Oracle India Parks Monies While the Astros Move on Down to AAA

The Houston Astros announced today that are now officially a Triple-A (AAA) ball club. How do we know this? Because last night they fired their major league Manager Brad Mills and replaced him with their current (and apparently still) AAA Manager, Tony DeFrancesco. When reached for comment, Astros owner Jim Crane, fresh from his redesign of the Astros jerseys, said “We are either (a) playing AAA players or (b) playing like AAA players so I thought it would make the guys more comfortable.” [OK, I confess I made up the quote.] However, I did not make up the letter that General Manager Jeff Luhnow sent to season ticket holders last week apologizing for the terrible play of the team this year but he hopes we will all continue to buy tickets this year and next to “support the team”. No word on whether refunds will be given with all the money the Astros are saving as a AAA club playing in the National League or even that the Astros will reduce their prices to AAA rates.

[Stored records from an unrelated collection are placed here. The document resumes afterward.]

Simulation summary

We ran r2SCAN+U on MnGdGe<sub>2</sub>O<sub>7</sub> (Cmme) and found that its elastic constant (C44) is 98.9 GPa, its elastic constant (C55) is 73.3 GPa and its elastic constant (C66) is 64.4 GPa.
When BiRhY (F-43m) is calculated with DFT-r2SCAN, the formation energy is -0.8 eV per atom.
We ran r2SCAN+rVV10 on La<sub>4</sub>Te<sub>2</sub>S<sub>3</sub> (Cmce) and found that its electrons per atom (filled shells, La 5d) is 2.0, its electrons per atom (filled shells, La 4f) is 0.2, its band centre from the Fermi level (filled shells, La 4f) is -2.84 eV, its electrons per atom (filled shells, Te 5s) is 1.7, its band centre from the Fermi level (filled shells, Te 5s) is -11.80 eV and its electrons per atom (filled shells, Te 5p) is 4.4.
We ran DFT-r2SCAN on Ba8AlSn2 (C2/m) and found that its states at the Fermi level is 0.29 per eV per atom.
We ran r2SCAN+rVV10 on RbEu2I5 (P21/c) and found that its magnetisation is 0.52 T.
We ran DFT-r2SCAN on BaTe<sub>3</sub>O<sub>8</sub> (C2/c) and found that its energy above hull is 17 meV/atom, its cohesive energy is 4.14 eV/atom, its density is 5.64 g/cm³ and its formation energy with spin-orbit coupling is -1.492 eV/atom.
When GdKS<sub>2</sub> (R-3m) is calculated with r2SCAN+rVV10, the elastic constant (C11) is 99.1 GPa, the elastic constant (C12) is 26.4 GPa, the elastic constant (C13) is 26.8 GPa, the elastic constant (C33) is 74.9 GPa, the elastic constant (C44) is 30.5 GPa and the elastic constant (C14) is 10.6 GPa.
We ran r2SCAN+rVV10 shifted to the HSE06 gap on Pa<sub>2</sub>MnTl<sub>2</sub>S<sub>6</sub> (C2/m) and found that its refractive index at long wavelengths is 2.47, its electronic permittivity is 6.08, its refractive index at 589 nm is 2.67, its birefringence at long wavelengths is 0.085, its birefringence at 589 nm is 0.373 and its onset of direct absorption at 1 per μm is 1.79 eV.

As reported by the FCPA Professor last week, the Securities and Exchange Commission (SEC) announced the settlement of an action against Oracle for violations of the books and records provisions of the Foreign Corrupt Practices Act (FCPA). Unlike the Astros, who publicly announced their move to AAA status, Oracle got into FCPA hot water because its Indian subsidiary directed its distributor to set up a separate slush fund of monies which could be and were used to pay monies to persons unknown. According to the SEC Complaint, the scheme worked as follows: Oracle India would identify and work with the end user customers in selling products and services to them and negotiating the final price. However, the purchase order would be placed by the customer with Oracle India’s distributor. This distributor would then purchase the licenses and services directly from Oracle, and resell them to the customer at the higher price than had been negotiated by Oracle India. The difference between what the government end user paid the distributor and what the distributor paid Oracle typically is referred to as “margin” which the distributor generally retains as payment for its services. That description sounds like most distributor relationships but this was not what got Oracle into trouble.

The Scheme

As further specified in the Compliant, “certain Oracle India employees created extra margins between the end user and distributor price and directed the distributors to hold the extra margin in side funds. Oracle India’s employees made these margins large enough to ensure a side fund existed to pay third parties. “At the direction of the Oracle India employees, the distributor then made payments out of the side funds to third parties, purportedly for marketing and development expenses.” The SEC Compliant noted that “about $2.2 million in funds were improperly “parked” with the Company’s distributors.” To compound this problem, employees of Oracle India concealed the existence of this side fund from Oracle in the US and hence there was an incorrect accounting in Oracle’s books and records.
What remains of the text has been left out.